As already reported on Piping Press, the World Pipe Band Championships took place at Glasgow Green on 18/19th August, a week later than normal due to Glasgow hosting the World Cycling Championships.
Unlike the extremely hot weather of last year the conditions were variable, cold and warm, and slightly windy at times. Thankfully there were no lengthy periods of heavy rain as we have experienced in the past.
By Alistair Aitken OBE,
former RSPBA Adjudicator
This year, due to my advancing years, I attended only on the Saturday, but watched most of the Friday performances via the BBC Scotland livestreaming. Listening remotely is not the same, however, as being at the actual event. The BBC recording equipment comprises nine separate microphones placed around the competing circle, all of which are recording simultaneously. As a spectator at the event you cannot hear the performances the same as those which are broadcast. I am also never sure about having two microphones either side of the starting line. To my mind this causes imbalances in the sound recording as the pipers and then drummers progress past the starting line.
What struck me on arriving on Saturday morning was the changed layout of Glasgow Green. Gone were the large spectator stands of previous years and in their place were a number of smaller and lower stands, reduced in size and capacity and each with a canvas roof.
A roofed stand for the first time had been publicised well in advance as an improvement but the outcome was more like a country fair than an event which is a showcase of Scotland’s national music worldwide. Had we experienced some of the strong winds of the past the canvas roofs would not have lasted long, like what happened at the Worlds in Lanark in 1971 when the stand blew down. Hopefully the normal stands can be resurrected in future despite the current funding problems.

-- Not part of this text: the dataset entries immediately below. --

Simulation summary

crystal & space group & case & theory & remark & result \\
\hline
orthorhombic Rb$_2$MgH$_4$ & Pnma, orthorhombic & p-type conduction & r²SCAN with spin–orbit coupling & - & maximum PF/τ at 300 K 9.8 ×10¹⁰ W/(m K² s); maximum PF/τ at 600 K 14 ×10¹⁰ W/(m K² s); maximum PF/τ at 900 K 14 ×10¹⁰ W/(m K² s) \\
cubic SrPtGe & P2$_1$3, cubic & - & HSE06 with spin–orbit coupling & - & undoped electrical conductivity over relaxation time at 300 K 150 ×10¹⁸ per Ω m s; undoped electrical conductivity over relaxation time at 600 K 150 ×10¹⁸ per Ω m s; undoped electrical conductivity over relaxation time at 900 K 150 ×10¹⁸ per Ω m s \\
orthorhombic dipotassium manganate & Pnma, orthorhombic & - & r²SCAN+U & - & phonon free energy at 50 K 58 meV per atom; phonon free energy at 100 K 54 meV per atom; phonon free energy at 200 K 38 meV per atom; phonon free energy at 298 K 13 meV per atom; phonon free energy at 600 K -101 meV per atom; phonon free energy at 1000 K -308 meV per atom \\
tetragonal CsSn$_2$Br$_5$ & I4/mcm, tetragonal & CB electrons & HSE06 with spin–orbit coupling & - & maximum PF/τ at 300 K 12 ×10¹⁰ W/(m K² s); maximum PF/τ at 600 K 25 ×10¹⁰ W/(m K² s); maximum PF/τ at 900 K 40 ×10¹⁰ W/(m K² s) \\
rhombohedral SrCo(SeO$_4$)$_2$ & R$\bar{3}$, rhombohedral & - & r²SCAN+U & - & phonon free energy at 50 K 70 meV per atom; phonon free energy at 100 K 68 meV per atom; phonon free energy at 200 K 56 meV per atom; phonon free energy at 298 K 37 meV per atom; phonon free energy at 600 K -56 meV per atom; phonon free energy at 1000 K -233 meV per atom \\
hexagonal Ta$_2$S$_3$ & P6$_3$22, hexagonal & - & DFT (r2SCAN) & - & Ta-projected mean phonon frequency 151 cm^-1; S-projected mean phonon frequency 323 cm^-1 \\
rutile germanium(IV) oxide & - & p-type conduction & PBEsol on HSE06 bands & - & conductivity effective mass m*$_a$ (300 K) 1.2 m₀; inertial (conductivity) effective mass parallel to c at 300 K 1.8 m₀ \\
monoclinic GaAlSe$_3$ & Cc, monoclinic & p-type conduction & r²SCAN with spin–orbit coupling & - & maximum PF/τ at 300 K 14 ×10¹⁰ W/(m K² s); maximum PF/τ at 600 K 24 ×10¹⁰ W/(m K² s); maximum PF/τ at 900 K 29 ×10¹⁰ W/(m K² s) \\
tetragonal Ag$_2$MgSnTe$_4$ & I$\bar{4}$2m, tetragonal & p-type conduction & r²SCAN with spin–orbit coupling & The undoped crystal's own electrons and holes change the coefficient by 10 μV/K or more up to 10¹⁹ per cm³ at 600 K and up to 10¹⁹ at 900 K, and the second set's often at heavier doping and lower temperature too. Those values, of which some even have their sign reversed, hang on the gap, and on giving electrons and holes the same relaxation time. r2SCAN usually makes a gap too narrow. HSE06 gives these bands a gap of 0.64 eV & 900 K Seebeck coefficient when doped to 1e+18 carriers per cubic centimeter -49 μV/K; 900 K Seebeck coefficient when doped to 1e+19 carriers per cubic centimeter 127 μV/K; 900 K Seebeck coefficient when doped to 1e+20 carriers per cubic centimeter 246 μV/K; 900 K Seebeck coefficient when doped to 1e+21 carriers per cubic centimeter 117 μV/K \\
orthorhombic Cd$_2$ZnSe$_3$ & Imm2, orthorhombic & - & r²SCAN+rVV10 & - & rms displacement u$_{rms}$ of Cd along [100] at T = 298 K 0.140 Å; b-axis RMS displacement of Cd at 298 K 0.139 Å; rms thermal displacement of Cd atoms parallel to c at 298 K 0.138 Å; rms displacement u$_{rms}$ of Zn along [100] at T = 298 K 0.130 Å; b-axis RMS displacement of Zn at 298 K 0.125 Å; rms thermal displacement of Zn atoms parallel to c at 298 K 0.127 Å \\
monoclinic Ba$_2$CaB$_2$S$_6$ & C2/m, monoclinic & at T = 300 K & DFT (r2SCAN) & - & intragrain lattice thermal conductivity along a for a grain size of 100 nm 1.1 W m⁻¹ K⁻¹; intragranular κ$_{lat}$ along the b axis (grain size 100 nm) 1.1 W m⁻¹ K⁻¹; grain-interior phonon thermal conductivity parallel to c at 100 nm grain size 0.83 W m⁻¹ K⁻¹ \\
orthorhombic SiAsSe & Pnna, orthorhombic & - & r²SCAN+rVV10 and r²SCAN & - & frequency of the most intense Raman mode 207 cm^-1; Raman peak area percent (strongest line) 46; scattering efficiency of the strongest Raman-active phonon 5100 ×10⁻⁹ per cm per sr; total Raman scattering efficiency 11000 ×10⁻⁹ per cm per sr; orientationally averaged clamped-ion permittivity 7.55 \\
hexagonal EuTl$_3$ & P6$_3$/mmc, hexagonal & - & DFT (PBEsol) & - & plasma frequency per spin channel 2.9 eV; DOS at E$_F$ per spin channel 0.36 per eV per atom; electron–phonon coupling constant λ for each spin channel 0.51; transport electron-phonon coupling constant for each spin channel 0.52 \\
monoclinic Rh$_2$Te$_2$IBr & Cm, monoclinic & - & r²SCAN+rVV10 & - & Rh-projected mean phonon frequency 170 cm^-1; Te-projected mean phonon frequency 136 cm^-1; I-projected mean phonon frequency 103 cm^-1; Br-projected mean phonon frequency 115 cm^-1 \\
orthorhombic Y$_3$Rh$_3$Ga$_8$ & Immm, orthorhombic & - & DFT (r2SCAN) & - & critical temperature for superconductivity with Coulomb parameter μ* = 0.10 2.9 K; critical temperature for superconductivity with Coulomb parameter μ* = 0.16 1.1 K \\
BaS3 & P-421m & - & r²SCAN+rVV10 & - & rms thermal displacement of Ba atoms parallel to c at 298 K 0.096 Å; Ba RMS displacement ⊥ c at 298 K 0.113 Å; rms thermal displacement of S atoms parallel to c at 298 K 0.115 Å; S RMS displacement ⊥ c at 298 K 0.105 Å \\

Despite the smaller capacity of the stands, they were only partly occupied both days, although claimed to be sold out. Strangely, their lowered height also seemed to affect the sound projection for the spectators standing adjacent to the competition circle. The bands could not be heard anything like as clearly as in previous years, even if you could get close to the barriers. That also seemed to affect the general atmosphere around the Grade 1 arena. This year some of the other competition rings also seemed to be located much closer to the trade stands, making everything appear rather cluttered.
Having said all that, these issues were outweighed by the positive ones. Total entries of almost 190 bands were up significantly from 146 in 2022. Taking account of heats, the total number of actual performances by my calculations was 286 as compared to 170 in 2022. Bands from other countries increased from 22 in 2022 to 50 this year. I hope all of these bands enjoyed their trip to Scotland.
All of this of course represented a massive logistical challenge for the RSPBA. There were seven separate competition rings, all of which went like clockwork to their scheduled timescales due to the efforts of RSPBA officials and many volunteers. Well done to all concerned.
I have no intention of challenging any of the results, although as always there were differences in adjudicator placings across the grades. Grade 1 was a major challenge with 16 adjudicators involved and the outcome based on the amalgamated results of four separate competitions. That was always bound to create some anomalies, talking points and accusations. Just imagine what it would have been like if all 16 adjudicators had been judging the same competition!!
I was lucky to be given a seat in one of the stands for the Saturday Grade 1 MSR competition. All the bands performed very well. The likely contenders all had excellent performances but, from where I was sitting, I thought Inveraray had one of the finest MSR performances I have heard for a long time.
One thing which also struck me was the different tempos of the bands in that competition, all of which were appropriately structured and controlled to suit their tune selections. From those MSRs and Medleys I heard over the two days I was also particularly impressed with Canterbury Caledonian Society and Manawatu bands for the quality and musicality of their performances.
At the end of the day the three bands which have been the Grade 1 winners at the earlier Championships this year took the first three places. It was pleasing that the Worlds Grade 1 title went to People’s Ford Boghall & Bathgate, a band which has been so close to the accolade for so many years. Hearty congratulations to Ross Harvey, Kerr McQuillan and the band members.
It is good to see the Worlds title back in the East of Scotland for the first time since 1978. Congratulations also to Reid Maxwell and his SFU corps for again taking the drumming title (Reid is another product of the East of Scotland!).
I was also able to listen to all five of the Juvenile grade performances. The standard was good, once again demonstrating the level of tuition at private and state schools in Scotland. The St Andrews College band from New Zealand, however, presented the Scottish bands with their first challenge from elsewhere this year and took a well-deserved third place.
In conclusion another enjoyable occasion. Well done to all concerned and haste ye back next year.